Jacob, the ultimate con-man, the schemer, the one who was never happier than when he was plotting to retain control over his life, is sent spiralling into deep sorrow by the plottings of his sons, who sell Joseph into slavery. Jacob thinks his beloved son is dead. He has already suffered, facing sibling rivalry with Esau and then the schemings of his uncle, Laban. His sorrow at the death of his beloved wife, Rachael, is as nothing compared to his sorrow when he thinks Joseph has been killed by wild animals. His obvious favouritism of Joseph over his sons by his unloved wife, Leah, has caused deep rifts in the family, rifts that have not been helped by Joseph’s arrogant teenage boastings. Nonetheless, the problems faced by both Jacob and Joseph could not hide the fact that they were God’s sovereign vessels, chosen by God for special work. Over the years, God works through evil and the flaws in their characters to bring His glorious purposes to pass.

The family tensions in this story run high: a pitiful, self-recriminating father; a boasting teenage son with little thought for his older brothers; selfish older brothers whose jealousy and resentment spill over into differing plots (to kill, hide, and eventually sell Joseph into slavery.) The ‘sore spots’ in these lives are exposed by God and then used by Him to achieve His purposes. Jacob had great plans for Joseph, but God had even greater plans for him which necessitated removing Joseph from Jacob for twenty-two years – long, suffering, grieving years for Jacob, but years when God’s providence was being worked out invisibly so that only God could get the ultimate glory.

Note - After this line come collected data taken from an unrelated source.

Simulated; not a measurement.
{"formula": "BaSr5Zn4", "space_group": "P4/mmm", "property": "relaxed structure and formation energy", "method": {"name": "r²SCAN", "program": "dft", "known_error": "On alloys and other crystals with few anions or none in our tests, it missed measured formation enthalpies by 0.05 eV per atom and volumes by 1.5% on average. Its competing phases and elements may have used any of our builds. Put on one zero, their energies agreed within 0.13 meV per atom in nine of ten, but about one magnetic run in fifty ended in another state."}, "notes": ["A learned potential took the relaxation's first steps, and DFT finished it. No distortion of lower symmetry was looked for, except any that an order of spins or orbitals brings, so the crystal may be unstable against one.", "The hull is built from a list of measured and predicted phases of these elements, in the same method. Most of those were relaxed by a learned potential and then loosely by DFT, which in a few left the potential's cell as it was.", "The states at the Fermi level are averaged over about 0.1 eV.", "A label such as Sr1 counts that element's sites, in the structure's order.", "The formation energy is relative to bcc Ba, fcc Sr (ferromagnetic in r²SCAN, unlike the real metal; the moments lower that metal by about 8 meV per Sr atom) and hcp Zn.", "Our list of phases has no other structure of this formula, so none was compared."], "caution": "Some of these results are doubtful; see the notes after them.", "structure": {"cell": {"a": 3.942, "c": 22.458}, "sites": [["Ba", "1a", 0, 0, 0], ["Sr", "1d", 0.5, 0.5, 0.5], ["Sr", "2h", 0.5, 0.5, 0.1596], ["Sr", "2h", 0.5, 0.5, 0.3288], ["Zn", "2g", 0, 0, 0.2414], ["Zn", "2g", 0, 0, 0.4153]], "relaxed_in": "r²SCAN", "before_relaxation": {"source": "a calculated one from the Alexandria database", "space_group": "P4/mmm", "cell": {"a": 3.976, "c": 22.179}, "sites": [["Ba", "1a", 0, 0, 0], ["Sr", "1d", 0.5, 0.5, 0.5], ["Sr", "2h", 0.5, 0.5, 0.1548], ["Sr", "2h", 0.5, 0.5, 0.3267], ["Zn", "2g", 0, 0, 0.2382], ["Zn", "2g", 0, 0, 0.4147]]}}, "values": {"formation_energy_eV_per_atom": -0.125, "energy_above_hull_meV_per_atom": 38, "cohesive_energy_eV_per_atom": 1.82, "band_gap_eV": 0.0, "states_at_fermi_level_per_eV_per_atom": 0.76, "unenhanced_sommerfeld_coefficient_mJ_per_K2_per_mol_of_atoms": 1.79, "density_g_per_cm3": 3.98, "volume_Å3_per_atom": 34.9, "magnetic_order": "ferromagnetic", "kind_of_order_is_decided_in_this_method": false, "net_moment_μB_per_formula_unit": 0.31, "dimensions_of_bonding": 3, "is_polar": false, "nearest_neighbours_Å": {"Sr–Zn": 3.34, "Ba–Ba": 3.94}, "neighbours": {"Ba": "4 Ba at 3.94 Å and 8 Sr at 4.54 Å [distorted cuboctahedron]", "Sr1": "8 Zn at 3.37 Å and 6 Sr (2 at 3.84 and 4 at 3.94 Å)", "Sr2": "4 Zn at 3.34 Å, 5 Sr (1 at 3.80 and 4 at 3.94 Å) and 4 Ba at 4.54 Å", "Sr3": "8 Zn (4 at 3.40 and 4 at 3.41 Å) and 6 Sr (1 at 3.80, 1 at 3.84 and 4 at 3.94 Å)", "Zn1": "8 Sr (4 at 3.34 and 4 at 3.41 Å)", "Zn2": "8 Sr (4 at 3.37 and 4 at 3.40 Å)"}, "shortest_distances_of_other_pairs_Å": {"Zn–Zn": 3.8}, "lowest_mixture_of_other_formulas": [{"formula": "SrZn", "space_group": "Pnma", "share_of_atoms": 0.709, "formation_energy_eV_per_atom": -0.201, "structure_is_from": "the Materials Project"}, {"formula": "BaSr17", "space_group": "C2/m", "share_of_atoms": 0.154, "formation_energy_eV_per_atom": -0.006, "structure_is_by_analogy": true}, {"formula": "Ba2Zn", "space_group": "I4/mmm", "share_of_atoms": 0.137, "formation_energy_eV_per_atom": -0.149, "structure_is_from": "the Materials Project"}], "energy_above_that_mixture_meV_per_atom": 38}, "notes_on_the_results": {"notes": ["The relaxed crystal is itself among the listed phases, one from Alexandria.", "The magnetic order is undecided, since the lowest states are too close to rank with confidence. DFT often gives a metal weak moments that the real one lacks, so this one's may not be real."]}, "run_times": {"relaxation_and_ground_state": ["The learned potential PET-MAD, first guess at the structure, which DFT may not use (10 atoms): 12 s on 4 vCPUs (AMD EPYC).", "r²SCAN single point, 9 runs (10 atoms): from 13 s (98 k-points, light settings) to 87 s (162 k-points, spin-polarised, light settings) on 4 vCPUs (AMD EPYC), summing to 5.8 min.", "r²SCAN single point, 8 runs (spin-polarised): from 11 s (20 atoms, 50 k-points, light settings) to 57 s (20 atoms, 162 k-points) on 16 vCPUs (AMD EPYC), summing to 3.1 min.", "r²SCAN relaxation (10 atoms, 128 k-points, spin-polarised, 4 steps): 25 s on 16 vCPUs (AMD EPYC).", "r²SCAN single point with band energies (10 atoms, 324 k-points, bands at 77 k-points, spin-polarised): 44 s on 16 vCPUs (AMD EPYC).", "Together these used 93 vCPU-minutes."]}}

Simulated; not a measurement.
{"formula": "Ti2MnPtC", "space_group": "P4/mmm", "property": "relaxed structure and formation energy", "method": {"name": "r²SCAN", "program": "dft", "known_error": "On magnetic metals in our tests, it missed measured formation enthalpies by 0.08 eV per atom and volumes by 2% on average. Its competing phases and elements may have used any of our builds. Put on one zero, their energies agreed within 0.13 meV per atom in nine of ten, but about one magnetic run in fifty ended in another state."}, "notes": ["A learned potential took the relaxation's first steps, and DFT finished it. No distortion of lower symmetry was looked for, except any that an order of spins or orbitals brings, so the crystal may be unstable against one.", "The values with spin–orbit coupling rest on a further run, with no atom moved and the spins started along c. All the others leave it out.", "The hull is built from a list of measured and predicted phases of these elements, in the same method. Most of those were relaxed by a learned potential and then loosely by DFT, which in a few left the potential's cell as it was.", "In our tests the cohesive energies of 22 transition metals missed by 0.4 eV per atom on average, and a compound carries its elements' errors in proportion.", "The states at the Fermi level are averaged over about 0.1 eV.", "Our list of phases has no other structure of this formula, so none was compared.", "r²SCAN can give a metal moments that are too large, or that the real one lacks, and can choose the wrong order."], "values": {"formation_energy_eV_per_atom": -0.714, "energy_above_hull_meV_per_atom": 132, "cohesive_energy_eV_per_atom": 5.89, "band_gap_eV": 0.0, "states_at_fermi_level_per_eV_per_atom": 0.76, "unenhanced_sommerfeld_coefficient_mJ_per_K2_per_mol_of_atoms": 1.8, "density_g_per_cm3": 8.81, "volume_Å3_per_atom": 13.48, "magnetic_order": "antiferromagnetic", "kind_of_order_is_decided_in_this_method": true, "net_moment_μB_per_formula_unit": 0.0, "formation_energy_with_spin_orbit_eV_per_atom": -0.711, "band_gap_with_spin_orbit_eV": 0.0, "states_at_fermi_level_with_spin_orbit_per_eV_per_atom": 0.75, "dimensions_of_bonding": 3, "is_polar": false, "nearest_neighbours_Å": {"Mn–C": 1.94, "Ti–C": 2.08, "Ti–Pt": 2.85}, "neighbours": {"Ti": "2 C at 2.08 Å (180° apart), 4 Mn at 2.85 Å, 4 Pt at 2.85 Å and 4 Ti at 2.95 Å", "Mn": "2 C at 1.94 Å (180° apart), 8 Ti at 2.85 Å and 4 Pt at 2.95 Å", "Pt": "8 Ti at 2.85 Å and 4 Mn at 2.95 Å [cuboctahedron]", "C": "2 Mn at 1.94 Å and 4 Ti at 2.08 Å [CMn₂Ti₄ octahedron]"}, "shortest_distances_of_other_pairs_Å": {"Mn–Mn": 3.88, "Pt–Pt": 3.88}, "lowest_mixture_of_other_formulas": [{"formula": "Ti6C5", "space_group": "C2/m", "share_of_atoms": 0.367, "formation_energy_eV_per_atom": -0.984, "structure_is_from": "Alexandria"}, {"formula": "Mn3Pt", "space_group": "I4/mmm", "share_of_atoms": 0.267, "formation_energy_eV_per_atom": -0.479, "structure_is_by_analogy": true}, {"formula": "TiPt", "space_group": "P2_1/m", "share_of_atoms": 0.2, "formation_energy_eV_per_atom": -1.005, "structure_is_by_analogy": true}, {"formula": "Ti3PtC", "space_group": "R-3c", "share_of_atoms": 0.167, "formation_energy_eV_per_atom": -0.938, "structure_is_from": "Alexandria"}], "energy_above_that_mixture_meV_per_atom": 132}, "structure": {"cell": {"a": 4.167, "c": 3.882}, "sites": [["Ti", "2e", 0, 0.5, 0.5], ["Mn", "1a", 0, 0, 0], ["Pt", "1c", 0.5, 0.5, 0], ["C", "1b", 0, 0, 0.5]], "relaxed_in": "r²SCAN", "before_relaxation": {"source": "a calculated one from the Alexandria database", "space_group": "P4/mmm", "cell": {"a": 4.192, "c": 3.713}, "sites": [["Ti", "2e", 0, 0.5, 0.5], ["Mn", "1a", 0, 0, 0], ["Pt", "1c", 0.5, 0.5, 0], ["C", "1b", 0, 0, 0.5]]}}, "notes_on_the_results": {"notes": ["The formation energy is relative to ω-Ti (lower in r²SCAN than its usual form), antiferromagnetic δ-Mn (lower in r²SCAN than its usual form), fcc Pt and graphite."]}, "run_times": {"relaxation_and_ground_state": ["The learned potential PET-OMat, first guess at the structure, which DFT may not use (5 atoms): 8 s on 4 vCPUs (Intel Xeon).", "r²SCAN single point, 13 runs: from 7 s (5 atoms, 128 k-points, spin-polarised) to 42 s (10 atoms, 648 k-points, spin-polarised) on 4 vCPUs (Intel Xeon), summing to 3.7 min.", "r²SCAN single point (20 atoms, 180 k-points, spin-polarised, light settings): 16 s on 16 vCPUs (AMD EPYC).", "r²SCAN relaxation, 3 runs (5 atoms, 588 k-points): from 10 s (2 steps) to 25 s (spin-polarised, 6 steps) on 4 vCPUs (Intel Xeon), summing to 51 s.", "r²SCAN relaxation, 5 runs (spin-polarised): from 7 s (10 atoms, 294 k-points, 5 steps) to 51 s (20 atoms, 168 k-points, 5 steps) on 16 vCPUs, summing to 2.4 min.", "r²SCAN single point with band energies (10 atoms, 648 k-points, bands at 165 k-points, spin-polarised): 19 s on 16 vCPUs (Intel Xeon).", "r²SCAN single point with density of states (10 atoms, 128 k-points, 1,024-point k-mesh for the density of states, spin-polarised): 13 s on 16 vCPUs (Intel Xeon).", "r²SCAN+SOC single point with density of states (10 atoms, 128 k-points, 1,024-point k-mesh for the density of states): 26 s on 16 vCPUs (Intel Xeon).", "Together these used 77 vCPU-minutes."]}}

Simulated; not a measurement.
{"formula": "AlAs", "space_group": "P6_3mc", "property": "point defect", "of": {"defect": "interstitial As"}, "method": {"name": "HSE06 supercell at one k-point, with the atoms held where r²SCAN left them after a search in PBEsol, and corrected for its size", "program": "VASP 6.6.1, with our DFT code for the band gap and the permittivities, and pydefect 0.10.1 for the correction", "known_error": "This sort of defect wasn't checked systematically, but donors' levels deeper than 0.1 eV were 0.3 eV from measured ones on average, and anion vacancies' 0.5 eV; it binds localised holes less deeply than our study in r²SCAN, by up to 2 eV in the widest gaps."}, "notes": ["Charges from +3 to −3 were calculated, in a supercell of 48 atoms whose images lie 10.4 Å apart. There, at one mean-value k-point, away from Γ, VASP relaxed 27 defect structures with PBEsol, and then, with r²SCAN, the best at each charge that the defect held. A relaxation stops, often at its first step in the second functional, once it is predicted to gain under 4 meV more in the first or 8 meV in the second, and that gain is counted. One that runs out of steps may have up to 50 meV left. The size correction (after Kumagai and Oba) uses a static permittivity of 10.0 to 10.7 by axis.", "Each charge's spin was chosen at a k-point that splits degenerate levels, and in PBEsol unless another came close there, so a higher one may be the true one. Only the nearest neighbours are listed, so longer bonds may be left out.", "The remaining notes are on the crystal's structure and ground state.", "The gap in r²SCAN is typically 20 to 30% too narrow, by our tests."], "caution": "Some of these results are doubtful; see the notes after them.", "values": {"host_band_gap_eV": 2.39, "stable_charges": [3, 1, 0, -1], "further_charges_may_be_stable": true, "transition_levels": [{"charges": "+3/+1", "above_valence_band_eV": 0.15, "below_conduction_band_eV": 2.24}, {"charges": "+1/0", "above_valence_band_eV": 0.49, "below_conduction_band_eV": 1.9}, {"charges": "0/-1", "above_valence_band_eV": 1.13, "below_conduction_band_eV": 1.27}]}, "structure": {"cell": {"a": 4.007, "c": 6.586}, "sites": [["Al", "2b", "1/3", "2/3", 0], ["As", "2b", "1/3", "2/3", 0.3744]], "relaxed_in": "r²SCAN", "starting_structure": "a calculated one from the Alexandria database"}, "ground_state": {"method": "r²SCAN", "program": "our DFT code", "energy_above_hull_meV_per_atom": 6, "magnetic_order": "none"}, "notes_on_the_results": {"notes": ["VASP then ran HSE06 on seven of the defect's structures and on the perfect cell, with the atoms held. Those are the states that were stable in r²SCAN or might become so, and the hybrid hasn't tested any other charge. The valence-band top is the perfect cell's highest level, moved by r²SCAN's step from its k-point to the true top, and the gap of 2.4 eV is HSE06's by our DFT code.", "As the Fermi level rises through the gap, the defect's charge goes from +3 to +1, then 0, then −1. (+3/+1) lies 0.15 eV above the valence-band top and 2.24 eV below the conduction-band bottom. It takes more than one electron at once, but there the charge +2 lies 0.09 eV higher, so near that a negative U isn't shown. (+1/0) lies 0.49 eV above the valence-band top and 1.90 eV below the conduction-band bottom. (0/−1) lies 1.13 eV above the valence-band top and 1.27 eV below the conduction-band bottom.", "Counting from the valence-band top, the study from r²SCAN's energies, in the same gap, has (+3/+1) at 0.14 eV; (+1/0) unsettled at 0.45 eV; (0/−1) at 1.16 eV. That study's energy at a charge of 0 isn't plain r²SCAN's, whose self-interaction tends to spread a carrier. The trapped hole's energy is taken from its orbital, as calculated in the same structure without that carrier.", "At a charge of −1, it has 3 Al at 2.34 to 2.53 Å and 1 As at 2.50 Å, and one As atom has moved 1.3 Å away from it. At a charge of 0, with one unpaired electron and 60% of the atoms' spin on two As, it has 3 Al at 2.39 to 2.61 Å and 1 As at 2.43 Å, and one As atom has moved 1.3 Å away from it. At a charge of +1, it has 1 As at 2.38 Å and 3 Al at 2.45 to 2.70 Å, and one As atom has moved 1.3 Å away from it. At a charge of +3, it has 3 Al at 2.71 Å and 6 As at 2.72 to 2.86 Å.", "With self-interaction taken out, the study in r²SCAN traps a hole 1.16 eV from the valence-band top, at a charge of 0. Methods can differ by half an eV or more on such a carrier, even on one structure.", "That near the valence-band top, and at so high a charge, (+3/+1) may not lie in the gap at all, given the error of the correction for the cell's size. The search stops at a charge of +3, though the defect has more electrons to lose. So a level may be missing where the Fermi level is low.", "The remaining notes are on the crystal's structure and ground state.", "The crystal lies 6 meV per atom above another structure of this formula, a measured one (COD 1540257) in space group F-43m."]}, "run_times": {"this_property": ["Our DFT code, r²SCAN single point (4 atoms, 144 k-points): 5 s on 4 vCPUs (Intel Xeon).", "Our DFT code, HSE06 single point with band energies (4 atoms, 144 k-points, bands at 1 k-point): 11 s on 16 vCPUs (Intel Xeon).", "Our DFT code, r²SCAN single point with band energies (4 atoms, 245 k-points, bands at 4 k-points): 6 s on 4 vCPUs (Intel Xeon).", "Our DFT code, r²SCAN DFPT Γ-point phonons, permittivity and Born charges with their ground state (4 atoms, 196 k-points, 600-point k-mesh for the density and further k-points of its own for the field's response): 38 s on 4 vCPUs (AMD EPYC).", "pydefect, finite-size charge corrections, 42 runs: 2 to 5 s each on 4 vCPUs, summing to 2.2 min.", "Its runs, timed or not, include those on the perfect crystal, and the semilocal search for the defect's structures."]}}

God wants us to take our hands off the controls and let Him have control of our lives. What He has promised us, He will fulfil (see Hab 2:3), even though we may have to wait for this fulfilment. (“For the revelation awaits an appointed time; it speaks of the end and will not prove false. Though it linger, wait for it; it will certainly come and will not delay.”) We have to be prepared to leave it to God, to ‘let go and let God’. Ultimately, what mattered through the long years of captivity, arrests, imprisonments and being forgotten by those who had promised to help him was that the Lord was with Joseph (Gen 39:2). At the end of the story, Joseph can see that what his brothers meant for evil was turned into good by God (Gen 50:20). God can work in the most dysfunctional families and the least auspicious situations to bring His plans to pass (see Romans 5:8). What matters to us in the waiting periods is that God is with us, and we know He will work all things together for good.